The SHELDUS database, short for Spatial Hazard Events and Losses Database in the United States (http://webra.cas.sc.edu/hvri/products/sheldus.aspx), from the University of South Carolina, is a  database on human and property losses from natural disasters in the United States. Data from this database includes County-level information on property losses, crop losses, injuries and fatalities from 18 different types of natural hazards (hurricanes, droughts, floods, etc.) from about 1960 to the present.

Pros
  • Data is free
  • Inflation adjusted losses are also available
Cons
  • Downloading the approximately 200 MB data (as of Nov 2013) from the GUI is tedious. There does not seem to be an easy way to download the entire data all at once. 
  • Currently only one reference year could be chosen for inflation adjustment. What if someone wanted multiple years or wanted to update their data next year - they would have to download the entire data set again through the clunky GUI!
  • Sharing the data and analysis of the entire data is not easy because of its size and layout.
Goal
  • Build an R package which would come with the entire SHELDUS data. 
  • Create functions to display and analyze the data.  
  • [future maybe] Combine this with other disaster damage info (e.g., FEMA's NFIP -https://github.com/RationShop/nfip).
Status/TODOs
  • Most of the code for cleaning and formatting the data, IO and graphics is ready.
  • Instead of plain text, I use the binary format (and a few tricks) reducing the data size to 30 MB (from ~ 200 MB!).
  • [TODO] Ability to retrieve data for multiple years/perils at once.
  • [TODO] Code for inflation adjustment.
  • [TODO] Presidential Disaster Declarations data and data prior to 1960 needs to be included.
I will be revising the code towards building a complete R package. Along my way I will be doing several QA/QC checks and will be posting on my analyses.
In this first post, I will be looking at losses in 2012. Please see - https://github.com/RationShop/sheldus/blob/master/publish_part1.md

All the graphics and code are available at my GitHub site - https://github.com/RationShop/sheldus

Any help or comments appreciated.

2 comments:

Unknown said...

Interesting citation and proposal.

No doubt, there is enough for you to do without taking on still more work. But it would be interesting to consider a broader range of energy-related events:
(1) pipelines (crude oil and natural gas transmission and distribution events)
(2) electrical system events (transmission and distribution)
(3) nuclear.

Although nuclear accidents are rare, Fukushima highlights the importance of considering how tsunamis and earthquakes can propagate into radiological and reactor accidents.
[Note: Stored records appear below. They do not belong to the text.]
the aqueous reaction CH3C(O)OOH + SiH(OSiH3)3 → CH3COOH + Si(OH)(OSiH3)3, undissociated molecules at 1 mol/L in pure water, no explicit solvent by ωB97M-V/C-PCM//B3LYP-D4 (remark: checked against only a few measurements) → Gibbs energy of reaction at 25 °C -442.2 kJ/mol
solution-phase reaction CH3C(O)OOH + Si(OH)2(SiH3)2 → CH3COOH + Si(OH)2(SiH3)(OSiH3) (solvent: water), non-ionized species at 1 mol·L⁻¹ in pure water, solvent not modeled explicitly by ωB97M-V/C-PCM//B3LYP-D4 (remark: checked against only a few measurements) → Gibbs energy of reaction at 25 °C -550.0 kJ/mol
solution-phase reaction Si(CH3)(OSiH3)3 + H2O2 → Si(OCH3)(OSiH3)3 + H2O (solvent: water), non-ionized species at 1 mol·L⁻¹ in pure water, solvent not modeled explicitly by ωB97M-V/SMD//B3LYP-D4 (remark: checked against only a few measurements) → Gibbs energy of reaction at 25 °C -322.6 kJ/mol, electronic energy of reaction -341.7 kJ/mol
solution-phase reaction HF + SnH3(SiH3) → SiH3F + SnH4 (solvent: water), non-ionized species at 1 mol·L⁻¹ in pure water, solvent not modeled explicitly by ωB97M-V/C-PCM//B3LYP-D4 (remark: checked against only a few measurements) → Gibbs energy of reaction at 25 °C -92.6 kJ/mol
solution-phase reaction Cl2 + SiH2(SiH3)2 → SiH3Cl + SiH2Cl(SiH3) (solvent: water), non-ionized species at 1 mol·L⁻¹ in pure water, solvent not modeled explicitly by r2SCAN-D4/SMD//B3LYP-D4 (remark: checked against only a few measurements) → Gibbs energy of reaction at 25 °C -347.9 kJ/mol
solution-phase reaction HF + Si(OH)3(CH2Cl) → CH3Cl + SiF(OH)3 (solvent: water), non-ionized species at 1 mol·L⁻¹ in pure water, solvent not modeled explicitly by ωB97M-V/SMD//B3LYP-D4 (remark: checked against only a few measurements; the continuum hydrates HF too weakly) → Gibbs energy of reaction at 25 °C -146.3 kJ/mol, electronic energy of reaction -140.7 kJ/mol
the aqueous reaction H2O2 + [SiH2(OH)(BH3)]⁻ → H2O + [SiH2(OH)(OBH3)]⁻, undissociated molecules at 1 mol/L in pure water, no explicit solvent by ωB97M-V/C-PCM//B3LYP-D4 (remark: checked against only a few measurements) → Gibbs energy of reaction at 25 °C -475.6 kJ/mol
solution-phase reaction H2O2 + SiH2(SiH3)2 → SiH2(OOH)(SiH3) + SiH4 (solvent: water), non-ionized species at 1 mol·L⁻¹ in pure water, solvent not modeled explicitly by LC-ωPBE-D3(BJ)/SMD//B3LYP-D4 (remark: checked against only a few measurements) → Gibbs energy of reaction at 25 °C -39.5 kJ/mol
solution-phase reaction Br2 + GaCl2(AsH2)(H2O) → AsH2Br + GaBrCl2(H2O) (solvent: water), non-ionized species at 1 mol·L⁻¹ in pure water, solvent not modeled explicitly by r2SCAN-D4/SMD//B3LYP-D4 (remark: checked against only a few measurements) → Gibbs energy of reaction at 25 °C -203.6 kJ/mol
H2O + Zn(OH)(OSn(OH)3)(H2O)2 → Sn(OH)4 + Zn(OH)2(H2O)2 in aqueous solution, non-ionized species at 1 mol·L⁻¹ in pure water, solvent not modeled explicitly by DLPNO-CCSD(T)/CBS//B3LYP-D4 plus ωB97M-V/SMD solvation (remark: checked against only a few measurements) → Gibbs energy of reaction at 25 °C -0.9 kJ/mol
reaction H3PO4 + SiF3(OS(O)2(OH)) → SiF3(OP(O)(OH)2) + H2SO4 in aqueous solution, non-ionized species at 1 mol·L⁻¹ in pure water, solvent not modeled explicitly by ωB97M-V/C-PCM//B3LYP-D4 (remark: checked against only a few measurements) → Gibbs energy of reaction at 25 °C -22.9 kJ/mol
aqueous-phase reaction HF + Si(CH3)3(OSi(OH)3) → SiF(CH3)3 + Si(OH)4, non-ionized species at 1 mol·L⁻¹ in pure water, solvent not modeled explicitly by LC-ωPBE-D3(BJ)/SMD//B3LYP-D4 (remark: checked against only a few measurements; the continuum hydrates HF too weakly) → Gibbs energy of reaction at 25 °C -35.2 kJ/mol
solution-phase reaction HF + SiF(OH)(SiH3)2 → SiF2(OH)(SiH3) + SiH4 (solvent: water), non-ionized species at 1 mol·L⁻¹ in pure water, solvent not modeled explicitly by PBE0-D3(BJ)/SMD//B3LYP-D4 (remark: checked against only a few measurements; the continuum hydrates HF too weakly) → Gibbs energy of reaction at 25 °C -139.0 kJ/mol
aqueous reaction H3PO4 + Y(OH)2(OYCl2(H2O))(H2O) → YCl2(OP(O)(OH)2)(H2O) + Y(OH)3(H2O), non-ionized species at 1 mol·L⁻¹ in pure water, solvent not modeled explicitly by ωB97M-V/C-PCM//B3LYP-D4 (remark: checked against only a few measurements) → Gibbs energy of reaction at 25 °C 8.3 kJ/mol
solution-phase reaction HF + Ge(OH)3(SiH3) → GeF(OH)3 + SiH4 (solvent: water), non-ionized species at 1 mol·L⁻¹ in pure water, solvent not modeled explicitly by LC-ωPBE-D3(BJ)/SMD//B3LYP-D4 (remark: checked against only a few measurements; the continuum hydrates HF too weakly) → Gibbs energy of reaction at 25 °C -48.1 kJ/mol
aqueous reaction H2O2 + H8Si4 (SMILES [SiH2]1[SiH2][SiH2][SiH2]1) → H2O + H8OSi4 (SMILES O1[SiH2][SiH2][SiH2][SiH2]1), non-ionized species at 1 mol·L⁻¹ in pure water, solvent not modeled explicitly by PBE0-D3(BJ)/SMD//B3LYP-D4 (remark: checked against only a few measurements) → Gibbs energy of reaction at 25 °C -493.6 kJ/mol
solution-phase reaction H2O2 + GeH3(OH) → H2O + GeH3(OOH) (solvent: water), non-ionized species at 1 mol·L⁻¹ in pure water, solvent not modeled explicitly by ωB97M-V/C-PCM//B3LYP-D4 (remark: checked against only a few measurements) → Gibbs energy of reaction at 25 °C 7.1 kJ/mol
solution-phase reaction HF + GeH4 → GeH3F + H2 (solvent: water), non-ionized species at 1 mol·L⁻¹ in pure water, solvent not modeled explicitly by LC-ωPBE-D3(BJ)/SMD//B3LYP-D4 (remark: checked against only a few measurements; the continuum hydrates HF too weakly) → Gibbs energy of reaction at 25 °C -26.1 kJ/mol
H2O + Ti(OH)3(OHf(OH)3) → Hf(OH)4 + Ti(OH)4 (in water), non-ionized species at 1 mol·L⁻¹ in pure water, solvent not modeled explicitly by ωB97M-V/SMD//B3LYP-D4 (remark: checked against only a few measurements) → Gibbs energy of reaction at 25 °C 13.5 kJ/mol, electronic energy of reaction 45.4 kJ/mol
the aqueous reaction H2O2 + GeHF2(GeH3) → H2O + GeHF2(OGeH3), undissociated molecules at 1 mol/L in pure water, no explicit solvent by ωB97M-V/SMD//B3LYP-D4 (remark: checked against only a few measurements) → Gibbs energy of reaction at 25 °C -366.8 kJ/mol, electronic energy of reaction -381.5 kJ/mol
H3PO4 + Si(OH)(OSiH3)2(NHSiH3) → Si(OH)(OSiH3)(NHSiH3)(OP(O)(OH)2) + SiH3(OH) in water, non-ionized species at 1 mol·L⁻¹ in pure water, solvent not modeled explicitly by DLPNO-CCSD(T)/CBS//B3LYP-D4 plus ωB97M-V/SMD solvation (remark: checked against only a few measurements) → Gibbs energy of reaction at 25 °C 10.0 kJ/mol
H2O2 + Ge(OH)3(OGe(OH)3) → Ge(OH)3(OOH) + Ge(OH)4 (in water), non-ionized species at 1 mol·L⁻¹ in pure water, solvent not modeled explicitly by DLPNO-CCSD(T)/CBS//B3LYP-D4 plus ωB97M-V/SMD solvation (remark: checked against only a few measurements) → Gibbs energy of reaction at 25 °C 13.1 kJ/mol
solution-phase reaction H2O2 + Si(OH)(SiH3)2(SnH3) → H2O + Si(OH)(SiH3)(SnH3)(OSiH3) (solvent: water), non-ionized species at 1 mol·L⁻¹ in pure water, solvent not modeled explicitly by LC-ωPBE-D3(BJ)/SMD//B3LYP-D4 (remark: checked against only a few measurements) → Gibbs energy of reaction at 25 °C -503.5 kJ/mol
solution-phase reaction HF + SiH(OH)2(SiH3) → SiF(OH)2(SiH3) + H2 (solvent: water), non-ionized species at 1 mol·L⁻¹ in pure water, solvent not modeled explicitly by ωB97M-V/C-PCM//B3LYP-D4 (remark: checked against only a few measurements) → Gibbs energy of reaction at 25 °C -131.7 kJ/mol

Hence, this is less about data and more about how to employ cat data to infer risk.

I'm interested in this effort and will be following it. If I can be of any assistance, please reach out

Gopi Goteti said...

Thanks Stephen! Are you aware of any database or other source of data for such energy-related events. If so, please let me know. The biggest problem seems to be getting reliable and consistent data.